Tue Sep 30 20:19:00 UTC 2003

James Pearson wrote:

>I've recently had a major problem when one of my internal DNS servers
>went down and I'm trying to work out a way of improving the situation.
>
>I'm have a network of mainly RedHat 7.2 based machines that each have
>a /etc/resolv.conf like:
>
>domain my.domain
>nameserver 1.2.3.4
>nameserver 1.2.3.5
>options rotate
>
>The 2nd listed nameserver above crashed and _all_ my linux clients had
>problems resolving hostnames - which has a massive knock-on effect,
>grinding everything to a halt.
>
>I'm now trying to get a better understanding of how the resolver works
>and how I can improve matters if this happens again.
>
>According to the resolv.conf man page, the 'options rotate' should
>spread the load amongst the nameservers - but in my subsequent tests,
>this doesn't happen - all it does is force the resolver to use the 2nd
>nameserver first for _every_ lookup - so when the 2nd nameserver
>crashed, every lookup times out after 5 seconds before using the 1st
>nameserver. It appears that if I hadn't used the rotate option, I
>would have been OK when the 2nd nameserver went down (but not if the
>1st did!).
>
>Should the rotate option work with RH7.2 (glibc 2.2.4)?
>
>I can improve matters if I reduce the timeout to 1 second, but it
>appears the resolver code is not intelligent enough to realize that it
>keeps timing out on the same nameserver with subsequent lookups.
>
>I guess I could use something like nscd - but that again still uses
>the same nameserver for subsequent lookups of hostnames that are not
>cached.
>
>Is there something analogous to the NIS 'ypbind' for DNS lookups? i.e.
>something like nscd that instead of caching hostnames, caches the good
>nameserver to use?
>
>Sorry if this is in a FAQ somewhere, but as it has always appeared to
>work OK, I've never really had to think about this before ...
>
If the unavailability of your *second*-listed nameserver caused 
problems, I think it's reasonable to assume that "rotate" is working on 
your platform -- without "rotate", the second-listed nameserver would 
only be consulted if the first-listed nameserver wasn't answering queries.

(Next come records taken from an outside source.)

Computed values

* 3C-SiC (space group F-43m), Y on C's site: r2SCAN meta-GGA (remark: this charge state isn't settled) Q_Bader(Y), q = +1 1.43 e
* F-covered bixbyite Y₂O₃(111) with 3.1 F atoms per nm², top Y atom (originally bonded to 3 O and 3 F) carrying 1 Cl (the surface has 1 F fewer), 1.94 nm² surface cell: r2SCAN+rVV10 Bader charge q of the yttrium atom 2.22 e, Δz of the Y atom (positive outward) -0.01 Å, shortest Y–surface bond length 2.16 Å, number of bonds still linking the Y atom to the surface 5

Calculated properties

monoclinic LaAlTa$_2$O$_8$ (space group P2/m, #10)
functional: r²SCAN
hole effective mass (harmonic mean over directions): 2.246 m_e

BaZnBiSb (space group I4/mmm) was studied in r2SCAN, where its density equals 7.04 g/cm³, its energy above competing phases equals 7 meV/atom, its cohesive energy equals 2.80 eV/atom and its states at Fermi level equals 0.15 per eV per atom.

C40 Si₂V, (101̄0) biaxial strain, ε = -4.5% | r2SCAN | mean atomic volume 11.6 Å³ per atom [experimental value: unstrained Si2V (P6422): volume = 12.82 Å³/atom (diffraction)]
PtS₂Se₂Sn, 2D form, +2.4% equibiaxial in-plane strain | PET-OMAD-S (machine-learned potential) | E_strained − E_unstrained 11.59 meV atom⁻¹ | mean normal membrane stress (tension positive) 1.922 N/m
Al₂In₂S₃Se in Pm, (010) in-plane biaxial strain of +1.5%, no out-of-plane cell relaxation | PBEsol | calculated lowest direct band-gap energy E_dir 1.863 eV
Cu₃Ni₃Sn₂ in R3̄m, under 10 GPa | r2SCAN | density of electronic states g(E) within roughly 0.2 eV on either side of the Fermi level 0.383 states/eV per atom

Au5La (F-43m, #216) / r2SCAN meta-GGA / ħω_p: 3.52 eV / RMS Fermi velocity: 4.48 ×10⁵ m/s / ρ0λ product: 19.8 ×10⁻¹⁶ Ω m²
{"compound": "formation of the CoF⁺/H⁻ ion pair in electron collisions with free CoHF molecules", "method": "ωB97M-V//ωB97X-D3(BJ)", "remark": "not checked against measurements", "reaction threshold energy from thermochemistry at 0 K [eV]": 10.82}
{"compound": "I⁺ fragment ion production via e⁻ + HfCl3I → HfCl3 + I⁺ + 2e⁻ in the gas phase", "method": "PBE0-D3(BJ)//ωB97X-D3(BJ)", "remark": "not checked against measurements; includes a large, rough spin-orbit shift", "reaction threshold energy from thermochemistry at 0 K [eV]": 14.06}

First-principles data

Crystal & Symmetry & Case & Theory & Computed direct band gap [eV] \\
\hline
Ba4AsTe2I & I4/mmm & keeping the Ba4SbTe2I lattice & HSE06 & 1.561 \\
Rb3SeF & Pm-3m & - & PBEsol+D3 & 1.989 \\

Computed values

## SrCaZrVO6 (Pmmm)
DFT (PBEsol) results
net moment: 0.10 μB per atom

## LiMn5F12 (Cmmm)
DFT (r2SCAN) results
net moment: 1.33 μB per atom

## Ta7Co6B8 (P6/m)
DFT (PBE) results
net moment: 0.08 μB per atom

## YNiBi (F-43m), at the lattice parameters of YPtBi
DFT (r2SCAN) results
net moment: 0.00 μB per atom

## cubic perovskite KMnF3 (Pm-3m), -2% biaxial strain in the (001) plane
DFT (PBEsol) results
net moment: 0.00 μB per atom

## rock-salt GdN, at 4 GPa
DFT (PBE) results
net moment: 3.50 μB per atom
experiment: GdN (Fm-3m) at ambient pressure: saturation moment per atom 3.5 μB

## LaFeO3 (R-3c)
WC results
net moment: 0.56 μB per atom
experiment: LaFeO3 (orthorhombic perovskite, Pnma): saturation moment per atom 0.0088 μB (single crystal, in a saturating field, weak ferromagnetic moment of canted antiferromagnet)

## Fe2CoPd5 (P4/mmm)
DFT (PBEsol) results
net moment: 1.22 μB per atom

## CuFeV4O12 (P-1)
DFT (r2SCAN) results
net moment: 0.28 μB per atom

## Hf2MoNbO8 (Amm2)
DFT (PBE) results
remark: doubtful: the run may have ended in a false, metastable or unconverged electronic or spin state
net moment: 0.00 μB per atom

## Li2TaOsO6 (R3), -1.2% (0001) biaxial strain
DFT (PBE) results
net moment: 0.27 μB per atom

## Ba3Fe2Mn3O12 (P-62m)
DFT (r2SCAN) results
net moment: 0.92 μB per atom

## tapiolite FeTa2O6, FM
hybrid DFT (HSE06) results
net moment: 0.44 μB per atom

## VSnSe4 (P2/m)
PBE+D3(BJ) results
net moment: 0.13 μB per atom

## RuCo3 (R-3m)
DFT (PBEsol) results
remark: doubtful
net moment: 1.04 μB per atom

## LiAg3Ir2O6 (C2/m), uniaxial strain ε = -1% along [010]
DFT (PBEsol) results
net moment: 0.16 μB per atom

## hexagonal Gd2O3 (P-3m1), +1% biaxial strain parallel to (0001), zero out-of-plane strain
LDA (VWN) results
net moment: 2.80 μB per atom

## NbV (Pm-3m)
rSCAN results
remark: doubtful
net moment: 0.57 μB per atom

## AgCoSiO4 (C222_1)
DFT (r2SCAN) results
net moment: 0.00 μB per atom

## Li3Ni4NbO8 (C2/m), FM
TPSS results
net moment: 0.50 μB per atom

## bcc Ni
DFT (PBE) results
net moment: 0.55 μB per atom
experiment: Ni (bcc, Im-3m): saturation moment per atom 0.52 μB (film under 3.5 nm thick on GaAs(001))

## Cr23C6-type Mo2Co21B6
DFT (PBE) results
net moment: 0.64 μB per atom

## MnFe3 (P4/mmm)
DFT (PBE) results
net moment: 1.84 μB per atom

## MnNi6Al (P4/mmm)
DFT (PBE) results
net moment: 0.65 μB per atom
experiment: MnNi6Al (alloy, Pm-3m): saturation moment per atom 0.4662 μB (vibrating sample magnetometer down to 4.2 K)

## TiVO4 (P2_1/c), +1% (001) biaxial strain
DFT (r2SCAN) results
net moment: 0.17 μB per atom

## AgCrO2 (C2/m), +1.5% (010) biaxial strain
DFT-LDA results
net moment: 0.00 μB per atom

## L12 Ni3Fe (Pm-3m), at 7.5 GPa
WC results
net moment: 1.18 μB per atom
experiment: Ni3Fe (Cu3Au type, Pm-3m) at ambient pressure: saturation moment per atom 1.2 μB (ordered, approximate)

## CrBr2 (C2/m)
r2SCAN+rVV10 results
remark: not the ground state
net moment: 1.33 μB per atom

## fct FePt, +0.8% (001) biaxial strain
DFT-LDA results
net moment: 1.61 μB per atom
experiment: unstrained FePt (P4/mmm): net moment 1.7 μB/atom

## Fe2Co3Ni3 (Pmmm)
rev-vdW-DF2 results
net moment: 1.48 μB per atom

## VZrS2Se2 (P-3m1), +3% (0001) biaxial strain
DFT-LDA results
net moment: 0.19 μB per atom

## Ge2V2Te5 (P-3m1), P-3m1 order with 43% unlike pairs
rVV10 results
net moment: 0.48 μB per atom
DFT (r2SCAN) run on tetragonal Hf₄VRu (P4/mmm) (remark: not the ground state) finished: orientationally averaged ρλ figure of merit = 13.00 10⁻¹⁶ Ω m², basal-plane ρλ = 10.15 10⁻¹⁶ Ω m², c-axis resistivity–mean free path product = 29.61 10⁻¹⁶ Ω m²
SevenNet-0 (machine-learned potential) run on monoclinic W₃Si₅Ge (C2) finished: v_t (polycrystal) = 1.998 km s⁻¹, Debye temperature from elastic wave velocities = 279.8 K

GeS, atomically thin sheet, -1.2% equibiaxial in-plane strain by LDA => CBM depth below vacuum 3.93 eV
PtS2, atomically thin sheet by GGA-PBEsol => CBM depth below vacuum 4.60 eV
SnS2, atomically thin sheet, εxx = +4%, other strain components zero, x ∥ shortest lattice vector by r2SCAN+D3(BJ) => CBM depth below vacuum 5.42 eV
SnSSe, atomically thin sheet, +3% equibiaxial in-plane strain by PBE+SOC (remark: doubtful) => CBM depth below vacuum 5.24 eV
AlBAs2, atomically thin sheet by LDA => CBM depth below vacuum 3.64 eV
BiScSTe2, atomically thin sheet by r²SCAN (remark: doubtful) => CBM depth below vacuum 5.06 eV
PbO, atomically thin sheet by GGA-PBEsol => CBM depth below vacuum 2.04 eV
BiVBr6, sheet, +3% uniaxial strain along a shortest lattice vector by GGA-PBE => CBM depth below vacuum 5.75 eV
GaSbSe2Te, atomically thin sheet, +4.5% equibiaxial in-plane strain by GGA-PBE (remark: doubtful) => CBM depth below vacuum 5.56 eV
WTe2, sheet by r²SCAN => CBM depth below vacuum 3.74 eV
Bi5SbS9, atomically thin sheet, +2% equibiaxial in-plane strain by LAK => CBM depth below vacuum 5.26 eV
LiBr, atomically thin sheet by HSE => CBM depth below vacuum 1.64 eV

DFT results

Measurements on BiLiO3 (Pccn) find an optical gap of 1.8 eV (diffuse reflectance). According to PBE0@PBE, rhombohedral BiLiO₃ (R3̄c, rhombohedral) has a calculated E_g of 2.4 eV.
At the r2SCAN+D3(BJ) level, rhombohedral Zn₂AsBr (R3m, rhombohedral) shows a calculated E_g of 0.0 eV.
At the PBE0@PBE level, monoclinic SnCdSi₂O₇ (C2, monoclinic) ((001) in-plane biaxial strain of -0.75%) shows a calculated E_g of 5.1 eV.
At the GW (G0W0@PBEsol) level, trigonal Al₄Te₂SeS (P3m1, trigonal) shows a calculated E_g of 1.6 eV.
According to HSE06@PBE, hexagonal Ge₃Si₃N₈ (P6̄, hexagonal) ((0001) in-plane biaxial strain of -0.8%) has a calculated E_g of 4.9 eV.
At the DFT-PBE level, monoclinic ScAlN₂ (C2/m, monoclinic) shows a calculated E_g of 0.8 eV.
According to RPBE, tetragonal AlGa₂Sb₃ (I4̄m2, tetragonal) (remark: doubtful: the gap is so narrow that the bands may be crossed or inverted) has a calculated E_g of 0.1 eV.
At the DFT-HSE06 level, cubic MnNaH₃ (Pm3̄m, cubic) (+1.5% biaxial strain parallel to (111), zero out-of-plane strain) (remark: not the ground state) shows a calculated E_g of 2.6 eV.
According to DFT-PBEsol, FeCo2NiB2 (Fmm2) (-3% biaxial strain in the (100) plane, other dimensions held) has a calculated E_g of 0.0 eV.
As measured, unstrained SiO2 (quartz, P3121) has a band gap of 9.0 eV (approximate). At the GLLB-SC level, monoclinic SiO₂ (C2, monoclinic) ((001) in-plane biaxial strain of +2%) shows a calculated E_g of 9.9 eV.
According to DFT-PBEsol, rhombohedral FeCl₂ (R3̄m, rhombohedral) ((0001) in-plane biaxial strain of -0.75%) has a calculated E_g of 0.0 eV.
According to optB88-vdW, orthorhombic NbHfSi₂ (Immm, orthorhombic) has a calculated E_g of 0.0 eV.
According to PBE0@PBE, trigonal PtHfS₂Se₂ (P3m1, trigonal) has a calculated E_g of 1.6 eV.
At the DFT-HSE06 level, ZrGeO4 (I-4m2) shows a calculated E_g of 4.5 eV.
At the DFT (LDA) level, rhombohedral PbSiSe₃ (R3m, rhombohedral) ((0001) in-plane biaxial strain of +1.6%) shows a calculated E_g of 0.0 eV.
According to r2SCAN+rVV10, monoclinic TaCrTe₄ (P2/m, monoclinic) (spin-polarized, FM) has a calculated E_g of 0.0 eV.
Computed values

Q: What does r²SCAN ΔSCF on r²SCAN+rVV10 geometries give for a surface Ni atom (bonded to 4 Si, and to N of the adsorbate; 0.4 Å above the adsorbate-free surface's top heavy atom) beside reacted N2O (split into N2 (on Ni) and O (on Si)) on bare NiSi(010), in the setting Pnma, whose b is the shortest axis (coverage 0.89 per nm²) (remark: its lab check passed, but had no case like this; the thin slab distorts; the surface is metastable, as it has a lower form; its calibration, in a metal, may not carry over; other products may be lower)?
A: The core-level Ni 2p3/2 binding energy (from the Fermi level, calibrated to one measured line) is 853.10 eV.

Q: What does r2SCAN give for a Ga atom (neighbours O at 1.90, 1.90 and 1.91 Å; H at 1.56 Å; nearest metal Ga at 2.92 Å; 1.56 Å from the defect) at an O vacancy holding one H (charge -1; as H on metal; the missing O was bonded to 1 In and 2 Ga; nearest metals Ga at 1.4 Å, In at 1.9 Å, Ga at 2.1 Å, In at 3.4 Å and Ga at 3.5 Å) in amorphous mixed oxide of indium, gallium and zinc in the atomic proportions 1:4:1 (remark: such values missed their lab check; a learned potential made the glass; metals trap two of the electrons, and in HSE06 such forms are almost never as stable as charge +1)?
A: The quadrupole coupling C_Q of ⁷¹Ga is 38.8 MHz and the field-gradient asymmetry η is 0.56.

Calculated properties

| Crystal | Symmetry | Case | Method | Result | expt. |
|---|---|---|---|---|---|
| monoclinic Hf12Nb37Ge23 | Pm | - | DFT (r2SCAN) | shear modulus 89 GPa; Young's modulus 228 GPa | - |
| monoclinic GeMoO5 | C2/c | - | r2SCAN+U | density 4.34 g/cm³; energy above competing phases 130 meV/atom | - |
| Mg16Ge16Sb31H | P2 | - | HSEsol | density 4.57 g/cm³; energy above competing phases 126 meV/atom | - |
| orthorhombic Ti8Sn15WO48 | Cmm2 | - | hybrid DFT (HSE06) | computed band gap 0.84 eV | - |
| Li2LuBiTe4 | P2/m | - | r2SCAN+rVV10 | computed least direct gap 1.79 eV | - |
| orthorhombic GeOF2 | Pnma | - | DFT (r2SCAN) | electronic permittivity by r2SCAN 2.60 | - |
| delta-TiN | - | (100) face | DFT (r2SCAN) | work function 2.74 eV | TiN (Fm-3m): work function = 3.75 eV |
| orthorhombic Nb3Rh11Cu4 | Cmmm | (191) face | DFT (r2SCAN) | work function 4.83 eV | - |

First-principles data

## MnGaSi (I4/mmm), +2% biaxial strain in the (001) plane
SG4 results
N(E) within ~0.2 eV of E<sub>F</sub>: 0.602 states/eV per atom
E<sub>strain</sub>: 9.125 meV per atom
average of the two in-plane principal stresses (tension taken as positive): 5.631 GPa

## VFeSb (P63/mmc), +3% uniaxial strain along [1-100], other dimensions held
MS-PBEl results
N(E) within ~0.2 eV of E<sub>F</sub>: 0.702 states/eV per atom

## MgTiIrAl (F-43m)
r2SCAN results
lattice constant a: 6.215 Å
mass density: 8.061 g cm⁻³
mean NN distance: 2.691 Å
avg. distance from Ti to its 8 NNs: 2.691 Å

## MgZn<sub>2</sub>O<sub>3</sub> (I-4m2), -1.5% biaxial strain in the (110) plane
r2SCAN results
E<sub>strain</sub>: 1.916 meV per atom
average of the two in-plane principal stresses (tension taken as positive): -1.707 GPa

## Rb<sub>2</sub>SiGeH<sub>6</sub> (Pm)
HSE06 results
theoretical energy gap: 3.04 eV

## MgHgS2 (R-3m)
PBEsol results
remark: doubtful
conduction-band effective mass: 0.27 m₀

## ScNbMoGa (P4mm), +1% biaxial strain in the (110) plane
PET-OMat-S (machine-learned potential) results
minimum optical phonon frequency ω<sub>min</sub> at the Γ point (imaginary modes negative): 114.8 cm⁻¹

## BiCuO<sub>2</sub> (P6<sub>3</sub>/mmc), on the lattice of YCuO2
PBEsol results
minimum optical phonon frequency ω<sub>min</sub> at the Γ point (imaginary modes negative): -31.91 cm⁻¹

Sounds like your root problem is that you don't have enough nameserver 
resources to handle a single nameserver failure, given the way your 
clients are configured. Possible solutions:

1) Add another nameserver
2) Beef up your existing nameservers
3) Reconfigure your clients (you implied that your clients were 
Unix/Linux) with their own nameserver instances in order to reap the 
benefits of local caching.

                        - Kevin